• [What to work on]:
What you return must match the listing below word for word.

• [Data segment]:
================

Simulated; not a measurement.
{"formula": "Ba7SrTi8O24", "space_group": "I4mm", "property": "core-level binding energy in X-ray photoemission", "of": {"line": "Sr 3d5/2"}, "method": {"name": "HSE06 without the valence electrons' spin–orbit coupling, with a core electron taken out of one atom in a supercell of 80 atoms, and the valence electrons relaxed (ΔSCF)", "program": "dft", "known_error": "In our tests without moments, this calculation in HSE06 put 15 measured lines of elements past Ti too low by 0.4 to 2.8 eV, so only differences between one element's crystals should be set against measurements."}, "notes": ["The hole leaves the supercell charged. The DFT code adds 0.37 eV for its periodic images, with the electrons' permittivity of 5.0 to 5.7 that it gives in r²SCAN.", "Counted from the valence band's top, an energy tells as much of that top as of the atom's charge, and a spectrum that is counted from the Fermi level would lie higher.", "The energies are the calculation's own, with no measured line to set their scale. In the supercell, the DFT code's search for a lower state of the electrons was off. Satellites, vibrations and surfaces are left out.", "The remaining notes are on the crystal's structure and ground state.", "The gap in r²SCAN is typically 20 to 30% too narrow, by our tests."], "values": {"binding_energy_from_the_valence_band_top_eV": 129.9, "counted_from": "the valence band's top"}, "structure": {"cell": {"a": 7.928, "c": 16.353}, "sites": [["Ba", "2a", 0, 0, 0], ["Ba", "2a", 0, 0, 0.2486], ["Ba", "2a", 0, 0, 0.4981], ["Ba", "4b", 0, 0.5, 0.2488], ["Ba", "4b", 0, 0.5, 0.499], ["Sr", "2a", 0, 0, 0.7528], ["Ti", "8c", 0.2482, 0.2482, 0.6292], ["Ti", "8c", 0.2489, 0.2489, 0.8774], ["O", "8c", 0.2455, 0.2455, 0.7406], ["O", "8c", 0.2494, 0.2494, 0.9894], ["O", "8d", 0.2466, 0, 0.8671], ["O", "8d", 0.2481, 0, 0.6189], ["O", "8d", 0.251, 0, 0.1201], ["O", "8d", 0.2511, 0, 0.3679]], "relaxed_in": "r²SCAN", "starting_structure": "an ordered model of a disordered alloy, made by putting other elements into a structure from the Materials Project or the Crystallography Open Database and relaxing it with the learned potential PET-OMat"}, "ground_state": {"method": "r²SCAN", "program": "dft", "energy_above_hull_meV_per_atom": 4, "magnetic_order": "none"}, "notes_on_the_results": {"notes": ["The same calculation in plain r²SCAN gives 131.98 eV. Part of that difference is the core's own, and alike in all of the element's crystals."]}, "run_times": {"this_property": ["HSE06 single point (40 atoms, 12 k-points): 63 s on 16 vCPUs (AMD EPYC).", "r²SCAN DFPT permittivity and Born charges with their ground state (40 atoms, 36 k-points, further k-points of its own for the field's response): 67 s on 16 vCPUs (AMD EPYC).", "pydefect, image-charge correction: 2 s on 4 vCPUs (AMD EPYC).", "HSE06 ΔSCF core-level binding energy from a ground state and a spin-polarised core-hole run (80 atoms, 6 k-points): 27 min on 32 vCPUs (AMD EPYC).", "r²SCAN single point (40 atoms, 12 k-points): 39 s on 4 vCPUs (AMD EPYC).", "r²SCAN ΔSCF core-level binding energy from a ground state and a spin-polarised core-hole run (80 atoms, 6 k-points): 1.9 min on 16 vCPUs (AMD EPYC).", "Together these used 15 vCPU-hours."]}}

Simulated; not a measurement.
{"formula": "Cs3VF6", "space_group": "P2_1/c", "property": "magnetic ordering temperature, exchange couplings and magnons", "method": {"name": "r²SCAN+U (U = 1 eV on V) fit to collinear orders' energies, with a classical Monte Carlo", "program": "The DFT code and UppASD 6.0.2", "known_error": "On oxides and fluorides with a U it was mostly too low, and came within a quarter of the measured ordering temperature for 7 of 9 in our first test but only 1 of 11 in a second, where it gave 0.1 to 2 times the measured one, and it was far too high for a ferromagnetic iodide."}, "notes": ["These values belong to the calculated collinear order, which may well not be the real one, and another order would have others.", "The couplings are from the energies of collinear orders, with the relaxed crystal held. 13 runs were made, in cells of up to 40 atoms. The k-meshes have 12 to 24 points.", "The remaining notes are on the crystal's structure and ground state.", "In our tests on five chlorides and bromides, the gap in r²SCAN with a U was up to 1.5 eV too narrow. We have tested no fluoride, whose gap may be several eV too narrow.", "r²SCAN+U can choose the wrong magnetic order, or give one to a crystal that really has none."], "caution": "Some of these results are doubtful; see the notes after them.", "values": {"curie_temperature_K": null}, "structure": {"cell": {"a": 6.789, "b": 6.606, "c": 11.457, "beta": 124.44}, "sites": [["Cs", "2a", 0, 0, 0], ["Cs", "4e", 0.2609, 0.017, 0.7547], ["V", "2d", 0.5, 0, 0.5], ["F", "4e", 0.2331, 0.0075, 0.3007], ["F", "4e", 0.325, 0.6913, 0.0391], ["F", "4e", 0.359, 0.225, 0.5393]], "relaxed_in": "r²SCAN+U (U = 1 eV on V)", "starting_structure": "a calculated one from the Alexandria database"}, "ground_state": {"method": "r²SCAN+U", "program": "dft", "energy_above_hull_meV_per_atom": 0, "magnetic_order": "ferromagnetic", "kind_of_order_is_decided_in_this_method": false}, "notes_on_the_results": {"notes": ["The fit is too poor for any of the figures below to be given as a value. Such a misfit comes from couplings of more than two spins, from orbitals that are filled differently in different orders, or from longer couplings than could be fitted.", "They are fitted to E = −Σ J e·e over pairs of unit vectors, so a positive J favours parallel spins. There are 4 couplings, out to 6.8 Å, which take in those of longer bonds. The fit misses the energies by 0.00 meV per spin, where those energies span 0.02 meV per spin. The spins are V 2.0 μB, by the orders' net moments.", "No coupling reaches 0.01 meV, so its spins are as good as free, and there are no values.", "The remaining notes are on the crystal's structure and ground state.", "The magnetic order is undecided, since the lowest states are too close to rank with confidence."]}, "run_times": {"this_property": ["r²SCAN+U single point, 12 runs (spin-polarised): from 16 s (20 atoms, 24 k-points) to 30 s (40 atoms, 18 k-points) on 16 vCPUs (Intel Xeon), summing to 4.8 min.", "r²SCAN+U single point (20 atoms, 24 k-points, spin-polarised): 39 s on 4 vCPUs (Intel Xeon).", "Together these used 79 vCPU-minutes."]}}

================

• [Response to this task]:
Simulated; not a measurement.
{"formula": "Ba7SrTi8O24", "space_group": "I4mm", "property": "core-level binding energy in X-ray photoemission", "of": {"line": "Sr 3d5/2"}, "method": {"name": "HSE06 without the valence electrons' spin–orbit coupling, with a core electron taken out of one atom in a supercell of 80 atoms, and the valence electrons relaxed (ΔSCF)", "program": "dft", "known_error": "In our tests without moments, this calculation in HSE06 put 15 measured lines of elements past Ti too low by 0.4 to 2.8 eV, so only differences between one element's crystals should be set against measurements."}, "notes": ["The hole leaves the supercell charged. The DFT code adds 0.37 eV for its periodic images, with the electrons' permittivity of 5.0 to 5.7 that it gives in r²SCAN.", "Counted from the valence band's top, an energy tells as much of that top as of the atom's charge, and a spectrum that is counted from the Fermi level would lie higher.", "The energies are the calculation's own, with no measured line to set their scale. In the supercell, the DFT code's search for a lower state of the electrons was off. Satellites, vibrations and surfaces are left out.", "The remaining notes are on the crystal's structure and ground state.", "The gap in r²SCAN is typically 20 to 30% too narrow, by our tests."], "values": {"binding_energy_from_the_valence_band_top_eV": 129.9, "counted_from": "the valence band's top"}, "structure": {"cell": {"a": 7.928, "c": 16.353}, "sites": [["Ba", "2a", 0, 0, 0], ["Ba", "2a", 0, 0, 0.2486], ["Ba", "2a", 0, 0, 0.4981], ["Ba", "4b", 0, 0.5, 0.2488], ["Ba", "4b", 0, 0.5, 0.499], ["Sr", "2a", 0, 0, 0.7528], ["Ti", "8c", 0.2482, 0.2482, 0.6292], ["Ti", "8c", 0.2489, 0.2489, 0.8774], ["O", "8c", 0.2455, 0.2455, 0.7406], ["O", "8c", 0.2494, 0.2494, 0.9894], ["O", "8d", 0.2466, 0, 0.8671], ["O", "8d", 0.2481, 0, 0.6189], ["O", "8d", 0.251, 0, 0.1201], ["O", "8d", 0.2511, 0, 0.3679]], "relaxed_in": "r²SCAN", "starting_structure": "an ordered model of a disordered alloy, made by putting other elements into a structure from the Materials Project or the Crystallography Open Database and relaxing it with the learned potential PET-OMat"}, "ground_state": {"method": "r²SCAN", "program": "dft", "energy_above_hull_meV_per_atom": 4, "magnetic_order": "none"}, "notes_on_the_results": {"notes": ["The same calculation in plain r²SCAN gives 131.98 eV. Part of that difference is the core's own, and alike in all of the element's crystals."]}, "run_times": {"this_property": ["HSE06 single point (40 atoms, 12 k-points): 63 s on 16 vCPUs (AMD EPYC).", "r²SCAN DFPT permittivity and Born charges with their ground state (40 atoms, 36 k-points, further k-points of its own for the field's response): 67 s on 16 vCPUs (AMD EPYC).", "pydefect, image-charge correction: 2 s on 4 vCPUs (AMD EPYC).", "HSE06 ΔSCF core-level binding energy from a ground state and a spin-polarised core-hole run (80 atoms, 6 k-points): 27 min on 32 vCPUs (AMD EPYC).", "r²SCAN single point (40 atoms, 12 k-points): 39 s on 4 vCPUs (AMD EPYC).", "r²SCAN ΔSCF core-level binding energy from a ground state and a spin-polarised core-hole run (80 atoms, 6 k-points): 1.9 min on 16 vCPUs (AMD EPYC).", "Together these used 15 vCPU-hours."]}}

Simulated; not a measurement.
{"formula": "Cs3VF6", "space_group": "P2_1/c", "property": "magnetic ordering temperature, exchange couplings and magnons", "method": {"name": "r²SCAN+U (U = 1 eV on V) fit to collinear orders' energies, with a classical Monte Carlo", "program": "The DFT code and UppASD 6.0.2", "known_error": "On oxides and fluorides with a U it was mostly too low, and came within a quarter of the measured ordering temperature for 7 of 9 in our first test but only 1 of 11 in a second, where it gave 0.1 to 2 times the measured one, and it was far too high for a ferromagnetic iodide."}, "notes": ["These values belong to the calculated collinear order, which may well not be the real one, and another order would have others.", "The couplings are from the energies of collinear orders, with the relaxed crystal held. 13 runs were made, in cells of up to 40 atoms. The k-meshes have 12 to 24 points.", "The remaining notes are on the crystal's structure and ground state.", "In our tests on five chlorides and bromides, the gap in r²SCAN with a U was up to 1.5 eV too narrow. We have tested no fluoride, whose gap may be several eV too narrow.", "r²SCAN+U can choose the wrong magnetic order, or give one to a crystal that really has none."], "caution": "Some of these results are doubtful; see the notes after them.", "values": {"curie_temperature_K": null}, "structure": {"cell": {"a": 6.789, "b": 6.606, "c": 11.457, "beta": 124.44}, "sites": [["Cs", "2a", 0, 0, 0], ["Cs", "4e", 0.2609, 0.017, 0.7547], ["V", "2d", 0.5, 0, 0.5], ["F", "4e", 0.2331, 0.0075, 0.3007], ["F", "4e", 0.325, 0.6913, 0.0391], ["F", "4e", 0.359, 0.225, 0.5393]], "relaxed_in": "r²SCAN+U (U = 1 eV on V)", "starting_structure": "a calculated one from the Alexandria database"}, "ground_state": {"method": "r²SCAN+U", "program": "dft", "energy_above_hull_meV_per_atom": 0, "magnetic_order": "ferromagnetic", "kind_of_order_is_decided_in_this_method": false}, "notes_on_the_results": {"notes": ["The fit is too poor for any of the figures below to be given as a value. Such a misfit comes from couplings of more than two spins, from orbitals that are filled differently in different orders, or from longer couplings than could be fitted.", "They are fitted to E = −Σ J e·e over pairs of unit vectors, so a positive J favours parallel spins. There are 4 couplings, out to 6.8 Å, which take in those of longer bonds. The fit misses the energies by 0.00 meV per spin, where those energies span 0.02 meV per spin. The spins are V 2.0 μB, by the orders' net moments.", "No coupling reaches 0.01 meV, so its spins are as good as free, and there are no values.", "The remaining notes are on the crystal's structure and ground state.", "The magnetic order is undecided, since the lowest states are too close to rank with confidence."]}, "run_times": {"this_property": ["r²SCAN+U single point, 12 runs (spin-polarised): from 16 s (20 atoms, 24 k-points) to 30 s (40 atoms, 18 k-points) on 16 vCPUs (Intel Xeon), summing to 4.8 min.", "r²SCAN+U single point (20 atoms, 24 k-points, spin-polarised): 39 s on 4 vCPUs (Intel Xeon).", "Together these used 79 vCPU-minutes."]}}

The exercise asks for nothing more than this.